I've been watching a string of movies featuring female protagonists in bleak situations lately. In Wendy and Lucy, Michelle Williams gets stranded in a small town when her car breaks down. She subsequently loses her dog, gets arrested, and can't find a way home. Actually she doesn't even have a home, so she's on the go and perpetually stuck in the same place. The movie is slow as molasses and not something I'd recommend for a Friday night laugh fest, but it was poignant and touching.

Then I watched Fish Tank, starring Katie Jarvis, who was discovered by a casting scout as she argued with her boyfriend at a train station. She's untrained but absolutely riveting throughout. It'll be interesting to see where her career goes from here. Fish Tank also featured a few of my favorite things: Cockney accents, Michael Fassbender, and a hip hop soundtrack. There's a final scene set to Nas' "Life's a Bitch" that I can assure you has never been done before. Jarvis' character is an aspiring dancer and she's got exquisite taste in rap. Her solo practices are set to Rakim and Gangstarr, among others. I almost wanted to do a full on dance movie review on Fish Tank, but it's not quite that kind of movie.

Finally, I saw Winter's Bone, nominated last year for a number of Oscars, including Best Picture. It's like Goodfellas set in the hard scrabble countryside, but from the perspective of Meadow Soprano. The genre is "country noir" apparently, and it was the most complete film of the lot. Jennifer Lawrence is going to make an amazing Katniss, if the script for Hunger Games gives her anything to work with. Lawrence has ridiculous intensity emanating from her eyes. I understand what the fuss is all about, she's amazing.

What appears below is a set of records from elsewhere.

Estimates for ideal, clean interfaces

P42/mnm IrO2(110) on Fm-3m ThSe(100) was studied in estimated r²SCAN+rVV10, where its interface separation energy equals 4.46 J/m^2.
Within estimated r²SCAN+rVV10, the NdB₃O₆(10-1)/MgAl₂O₄(100) interface is found to have an interface separation energy of 1.61 J/m^2.
Within estimated r²SCAN+rVV10, I4/mcm W2B(001) on C2/m Gd3BiO3(100) (remark: this method failed a lab check: work of separation) is found to have an interface separation energy of 3.13 J/m^2.
Within estimated r²SCAN+rVV10, the ErMg(100)/Pt₂Si(100) interface is found to have an interface separation energy of 3.8 J/m^2.
Within estimated r²SCAN+rVV10, I-42m V3S(100) on I4/mmm CaO2(001) (remark: this method failed a lab check: work of separation) is found to have an interface separation energy of 6.67 J/m^2.
Within estimated r²SCAN+rVV10, the SrMoO₄(101)/BiOCl(001) interface is found to have an interface separation energy of 0.26 J/m^2.
the ZnP₂(001)/orthorhombic BiVO₄(010) interface was studied in estimated r²SCAN+rVV10, where its interface separation energy equals 0.87 J/m^2.
the HfMo₂(110)/Au(100) interface was studied in estimated r²SCAN+rVV10, where its interface separation energy equals 4.19 J/m^2.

Estimated by a model fitted to DFT

ML-predicted HSE06 run on α-quartz SiO2, C_O-V_Si pair (remark: shallow levels aren't counted) finished: +2/+1 level, VBM-referenced = 3.52 eV
ML-predicted HSE06 run on β-Ga2O3, complex of Mg at a Ga site and Te replacing an O atom (remark: shallow levels aren't counted) finished: +1/-1 ionization level above the VBM = 2.16 eV
ML-estimated HSE06 run on HfZrO4 [Pc], complex of magnesium replacing a hafnium atom and an extra, interstitial oxygen atom, an ordered alloy (remark: shallow levels aren't counted) finished: ε(-2/-4) above the valence band maximum = 2.63 eV
ML-estimated HSE06 run on baddeleyite (ZrO2), nearest-neighbour configuration of Se at a site normally held by O and the Sr-on-Zr substitution (remark: shallow levels aren't counted) finished: transition level above valence band (+2/0) = 1.51 eV
ML-estimated HSE06 run on wurtzite AlN, Ti on Al's site next to interstitial Ni (remark: shallow levels aren't counted) finished: thermodynamic 0/-1 level above the valence band = 4.83 eV
estimated HSE06 run on bixbyite In2O3, one Be atom in place of a host In atom in the first coordination shell of the Si_In substitutional defect (remark: shallow levels aren't counted) finished: (+2/+1) level measured from the valence band maximum = 0.89 eV
ML-HSE06 run on 4H-SiC, Co_i-K_i complex (remark: shallow levels aren't counted) finished: transition level above valence band (+3/+2) = 0.12 eV
surrogate HSE06 run on orthorhombic Si2N2O, one Te atom in place of a host O atom adjacent to Nb at a site normally held by Si (remark: shallow levels aren't counted) finished: thermodynamic charge transition level (+1/0) from the valence band = 3.32 eV
surrogate HSE06 run on C [Fd-3m], extra, interstitial C atom paired with a F interstitial (remark: shallow levels aren't counted) finished: (-1/-2) level measured from the valence band maximum = 5.14 eV
ML-estimated HSE06 run on α-Al2O3, Mg at an Al site beside substitutional Mg on the Al sublattice (remark: shallow levels aren't counted) finished: transition level for 0/-1 relative to the VBM = 0.9 eV
ML-predicted HSE06 run on monoclinic HfO2, complex of an extra Cu atom between lattice sites and Nb at a site normally held by Hf at nearest-neighbour separation (remark: shallow levels aren't counted) finished: location of ε(+1/0) above the valence band edge = 4.09 eV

Estimates for ideal, clean interfaces

With surrogate r2SCAN+rVV10, we obtain for V₂AlC(0001) on top of HoRh(111) a work of separation of 4.04 J/m².
With surrogate r2SCAN+rVV10, we obtain for Al(100) on top of PbCl₂(001) (remark: this method failed a lab check: work of separation) a work of separation of 0.42 J/m².
Calculations on Tl(0001) on top of PtS(100) with surrogate r2SCAN+rVV10 (remark: this method failed a lab check: work of separation) yield a work of separation of 1.74 J/m².
With surrogate r2SCAN+rVV10, we obtain for P63/mmc Cd(0001) on F-43m ZnS(111)A (remark: this method failed a lab check: work of separation) a work of separation of 0.68 J/m².
Calculations on ThRh₃(111) on top of TbAs(100) with surrogate r2SCAN+rVV10 yield a work of separation of 2.5 J/m².
With surrogate r2SCAN+rVV10, we obtain for V(110) on top of KErS₂(10-14) (remark: this method failed a lab check: work of separation) a work of separation of 1.57 J/m².
With surrogate r2SCAN+rVV10, we obtain for Pm-3m HoRh(110) on P6/mmm ThNi2(10-11) a work of separation of 2.78 J/m².
Calculations on TaB₂(10-12) on top of NdCd(100) with surrogate r2SCAN+rVV10 yield a work of separation of 3.36 J/m².
Calculations on IrO₂(110) on top of CuCl(110) with surrogate r2SCAN+rVV10 (remark: this method failed a lab check: work of separation) yield a work of separation of 1.15 J/m².
With surrogate r2SCAN+rVV10, we obtain for MgAu(100) on top of CdP₂(010) (remark: this method failed a lab check: work of separation) a work of separation of 1.23 J/m².
With surrogate r2SCAN+rVV10, we obtain for Ni₃S₂(01-12) on top of Pt(110) a work of separation of 4.17 J/m².
Calculations on FePt(100) on top of BaPd(111) with surrogate r2SCAN+rVV10 yield a work of separation of 2.37 J/m².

Rough figures, taken from calculations and perturbed at random.

Within approximate r2SCAN, the vacancy formation energy (Evf) for diffusion of the Au_Al-Vac_Al complex in fcc Al (Fm-3m) comes to about 1.09 eV.
For reference, the approximate r2SCAN upper limit of the migration energy for three-dimensional diffusion for interstitial fluorine diffusion in hcp Ru (P6₃/mmc) is 0.73 eV.
Approximate HSE06 | a nitrogen–platinum defect pair (N_Si–Pt_Si) in c-Si (remark: N_Si–Pt_Si(-1) has rearranged away from the named sites) | pair binding energy for EF = Ev + Eg/2 (energy cost of separating the pair) | 1.41 eV
With approximate r²SCAN+rVV10 with HSE06 band edges, the conduction-band edge of Ga₂O₃ above that of CdS for R-3c Ga2O3(0001) on F-43m CdS(111)A is about 2.0 eV.
Q: What is the approximate r²SCAN (VASP, relaxed, k points: 3) segregation energy relative to the bulk for Ga for Si in plane 2 (site 3, with 2 Ge and 2 Si as neighbours) at a contact of amorphous Ti0.50(Si,Ge)0.50 on Si0.5Ge0.5, wide sample 6? A: about -0.26 eV.
Density functional theory with approximate r2SCAN puts the dopant energy at the interface relative to that in bulk In₀.₂₅Ga₀.₇₅As for oxygen occupying the arsenic site at the boundary between the In₀.₂₅Ga₀.₇₅As layer and the underlying GaAs(001) (1.56×10¹⁴ per cm²) at about 0.04 eV.
Method: approximate HSE06; property: dopant energy at the interface relative to that in bulk Si₀.₅Ge₀.₅; structure: interstitial oxygen at the interface of Si₀.₅Ge₀.₅ grown on (001)-oriented germanium (1.55×10¹⁴ per cm²) (remark: the alloy is an ordered stand-in); value: 0.03 eV.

Themes that ran through all three: emotional desolation, forging ahead against all odds, surviving with little to no support, shitty parents, multi-layered main characters, quiet pacing, resourcefulness, strong female leads who don't talk much but radiate intelligence and determination. The following quote from The Feminist Spectator could also equally apply:

"Wendy and Lucy's script is never predictable and never sentimental. The film doesn't ask the spectator to pity the characters, but to see them instead as human beings struggling with whatever limited means they can muster, each in his or her own way. The world Wendy and Lucy paints isn't easy or kind -- it's lonely, hard, and sad, with little to remediate the economic blight and emotional benightedness the film depicts unremittingly."
All three films were directed by women and in the case of Wendy and Lucy and Winter's Bone, screenwritten by the director also. Kelly Reichardt, Andrea Arnold, and Debra Granik will be names I keep an eye on as they've created movies that are not only powerfully feminist but so much more nuanced in their portrayal of young women than anything you'd typically find. Unsurprisingly, none of these movies were in theaters for longer than two seconds. If you're looking for a female lead movie trifecta, these three aren't a bad way to go.